Monday, June 7, 2021

Carl Trueman on the Problems of Pro-Abortion (so-called pro-“choice”) Arguments

 

In addressing the matter of abortion, Singer lists a number of standard liberal arguments for abortion. First, he points to the moment of birth as the most obvious way of setting a point at which killing the fetus becomes unacceptable. This is the one, in his words, that “would suit liberals best” because it is instinctively harder to agree to the killing of a being that “we can all see, hear , and cuddle” than one to which these do not apply (Singer, Writings on an Ethical Life, 147).

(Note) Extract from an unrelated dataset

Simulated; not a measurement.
{"formula": "Cs2PtF6", "space_group": "P-3m1", "property": "electronic permittivity and Born charges", "method": {"name": "HSE06 perturbation theory, with the ions held, on the structure from r²SCAN", "program": "dft", "known_error": "In our tests of HSE06 on 19 crystals without moments, the electronic permittivity was typically 2% from the measured one, and at worst 35% too low."}, "notes": ["The indices and the reflectance, at normal incidence, hold well below the gap and above the vibrations, and the polarisability is by Clausius and Mossotti's relation. A single permittivity is a mean over directions, and the single index and the reflectance follow from the mean electronic permittivity. The principal indices are listed lowest first, and the birefringence is their spread.", "Tensors have x along a and y in the plane of a and b, and a Born tensor is that of the atom at its site's listed position, with a row for each direction of the field.", "The structure's stability wasn't tested in HSE06.", "The values leave out spin–orbit coupling.", "The remaining notes are on the crystal's structure and ground state.", "In our tests on compounds of Rh, Ir, Pd, Pt or Au with oxygen or a halogen, the gap in r²SCAN was typically 30 to 50% narrower than HSE06's, which may itself be too wide.", "With spin–orbit coupling a gap in r²SCAN is usually too narrow, so it needn't be nearer the real one than the gap without."], "values": {"electronic_permittivity": 2.4, "refractive_index": 1.55, "principal_refractive_indices": [1.524, 1.559, 1.559], "birefringence": 0.035, "reflectance_below_the_gap": 0.046, "electronic_polarisability_Å3_per_formula_unit": 12.8, "electronic_permittivity_tensor": [[2.43, 0, 0], [0, 2.43, 0], [0, 0, 2.32]], "born_charges_e": [{"site": "Cs", "mean": 1.4, "tensor": [[1.44, 0, 0], [0, 1.44, 0], [0, 0, 1.31]]}, {"site": "Pt", "mean": 2.95, "tensor": [[3.11, 0, 0], [0, 3.11, 0], [0, 0, 2.65]]}, {"site": "F", "mean": -0.96, "tensor": [[-1.17, 0.3, 0.47], [0.3, -0.82, -0.27], [0.46, -0.27, -0.88]]}]}, "measured": ["The measured refractive index is 1.542, for light polarised along c, on a powder (Swanson et al., NBS Circular 539, 1956).", "The measured refractive index is 1.568, for light polarised in the basal plane, on a powder (Swanson et al., NBS Circular 539, 1956).", "An index that is measured with visible or near-infrared light lies above its long-wavelength limit, and the more so the nearer the light is to the gap.", "Measured: refractive index 1.542 (single crystal, least principal value)."], "structure": {"cell": {"a": 6.231, "c": 5.009}, "sites": [["Cs", "2d", "1/3", "2/3", 0.2944], ["Pt", "1a", 0, 0, 0], ["F", "6i", 0.1512, 0.8488, 0.7865]], "relaxed_in": "r²SCAN", "starting_structure": "a calculated one from the Materials Project"}, "ground_state": {"method": "r²SCAN", "program": "dft", "energy_above_hull_meV_per_atom": 0, "magnetic_order": "none"}, "run_times": {"this_property": ["HSE06 single point (9 atoms, 18 k-points): 7 s on 16 vCPUs (AMD EPYC).", "HSE06 DFPT permittivity and Born charges with their ground state (9 atoms, 18 k-points, further k-points of its own for the field's response): 24 s on 16 vCPUs (AMD EPYC).", "Together these used 8.3 vCPU-minutes."]}}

In short, Singer points to the fact that this dividing line really reflects what we might call an aesthetic issue, and given the arguments for earlier chapters in this book, it should not be a surprise that aesthetics offers a plausible foundation for ethical thinking.

 

Yet, as he proceeds to comment, birth is still somewhat arbitrary. The fact that children can be born prematurely and survive birth indicates that at some point in the womb they have the same features and the same capacity for awareness and for experiencing pain (Singer, Writings on an Ethical Life, 147). We might recast this as saying that the aesthetic arguments on which the “birth as dividing line” view rests are based simply on our inability to see the child in the womb, and thus, they are demonstrably arbitrary. This is one of the reasons why sonograms have significantly changed attitudes to abortion: they have not changed the nature of the child in the woman, but they have changed the aesthetic experience of such children by adults. Passing through the birth canal really does not change anything except the immediacy of others’ experience of the child.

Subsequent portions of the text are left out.